Thanks for any help,
Svetlin Manavski

Re: Join over two tables of 50K records takes 2 hours

From
Tom Lane
Date:
Svetlin Manavski <svetlin.manavski@gmail.com> writes:
> I am running 9.03 with the settings listed below. I have a prohibitively
> slow query in an application which has an overall good performance:

It's slow because the planner is choosing a nestloop join on the
strength of its estimate that there's only a half dozen rows to be
joined.  You need to figure out why those rowcount estimates are so bad.
I suspect that you've shot yourself in the foot by raising
autovacuum_analyze_threshold so high --- most likely, none of those
tables have ever gotten analyzed.  And what's with the high
autovacuum_naptime setting?  You might need to increase
default_statistics_target too, but first see if a manual ANALYZE makes
things better.

            regards, tom lane

Re: Join over two tables of 50K records takes 2 hours

From
Scott Marlowe
Date:
It seems like your row estimate are way off, with the planner
expecting 1 and getting 3000 or so.  Have you tried cranking up
default stats target to say 1000, running analyze and seeing what
happens?

If that doesn't do it, try temporarily turning off nested loops:

set enable_nestloop = off;
explain analyze yourqueryhere;

Re: Join over two tables of 50K records takes 2 hours

From
Scott Marlowe
Date:
On Fri, Oct 14, 2011 at 2:35 AM, Svetlin Manavski
<svetlin.manavski@gmail.com> wrote:
> Thank you guys for spotting the problem immediately.
> The reason for such autovacuum thresholds is that these tables are designed
> for very high rate of inserts and I have a specific routine to analyze them
> in a more controlled way. Infact the stats target of some of the fields is
> also high. However that routine was failing to perform analyze on
> appqosdata.icmptraffic and its children due to another issue...
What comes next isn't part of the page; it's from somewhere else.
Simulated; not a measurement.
{"formula": "Ag6RuF12", "space_group": "R-3", "property": "a calculation that gave no result", "of": {"calculation": "the electrons' response", "settings": {"functional": "hse06"}}, "method": {"name": "the electrons' response in HSE06, for the crystal as relaxed in r²SCAN", "program": "dft"}, "notes": ["The remaining notes are on the crystal's structure and ground state.", "r²SCAN can choose the wrong magnetic order, or give one to a crystal that really has none."], "caution": "The crystal's structure or ground state is in some doubt; see the notes after the results.", "structure": {"cell": {"a": 10.084, "c": 9.777}, "sites": [["Ag", "18f", 0.0348, 0.2475, 0.6466], ["Ru", "3a", 0, 0, 0], ["F", "18f", 0.0159, 0.2261, 0.3943], ["F", "18f", 0.0526, 0.1772, 0.8924]], "relaxed_in": "r²SCAN", "starting_structure": "a calculated one from the Alexandria database"}, "ground_state": {"method": "r²SCAN", "program": "dft", "energy_above_hull_meV_per_atom": 12, "magnetic_order": "antiferromagnetic"}, "notes_on_the_results": {"notes": ["The electrons, or their response, did not reach self-consistency.", "The remaining notes are on the crystal's structure and ground state.", "Without a U, the gap in r²SCAN of a compound with moments on an open d shell can be several times too narrow.", "The ground state leaves out spin–orbit coupling, which is strong on Ru, and can change or remove the moments, and with them the order and any gap."]}, "run_times": {"this_calculation": ["HSE06 single point (38 atoms, 3×3×3 k-mesh, spin-polarised): 3.4 min on 16 vCPUs (Intel Xeon).", "HSE06 DFPT permittivity and Born charges with their ground state, stopped by an error, 2 runs (38 atoms, 3×3×3 k-mesh, spin-polarised): 4.7 to 4.8 h each on 32 vCPUs (Intel Xeon).", "Together these used 306 vCPU-hours."]}}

Note that it's possible to set many of the autovacuum values per table
so you don't have to do a brainyectomy on the whole autovac system.

Re: Join over two tables of 50K records takes 2 hours

From
Svetlin Manavski
Date:
Thank you guys for spotting the problem immediately.
The reason for such autovacuum thresholds is that these tables are designed for very high rate of inserts and I have a specific routine to analyze them in a more controlled way. Infact the stats target of some of the fields is also high. However that routine was failing to perform analyze on appqosdata.icmptraffic and its children due to another issue...

Regards,
Svetlin Manavski

On Fri, Oct 14, 2011 at 5:37 AM, Tom Lane <tgl@sss.pgh.pa.us> wrote:
Svetlin Manavski <svetlin.manavski@gmail.com> writes:
> I am running 9.03 with the settings listed below. I have a prohibitively
> slow query in an application which has an overall good performance:

It's slow because the planner is choosing a nestloop join on the
strength of its estimate that there's only a half dozen rows to be
joined.  You need to figure out why those rowcount estimates are so bad.
I suspect that you've shot yourself in the foot by raising
autovacuum_analyze_threshold so high --- most likely, none of those
tables have ever gotten analyzed.  And what's with the high
autovacuum_naptime setting?  You might need to increase
default_statistics_target too, but first see if a manual ANALYZE makes
things better.

                       regards, tom lane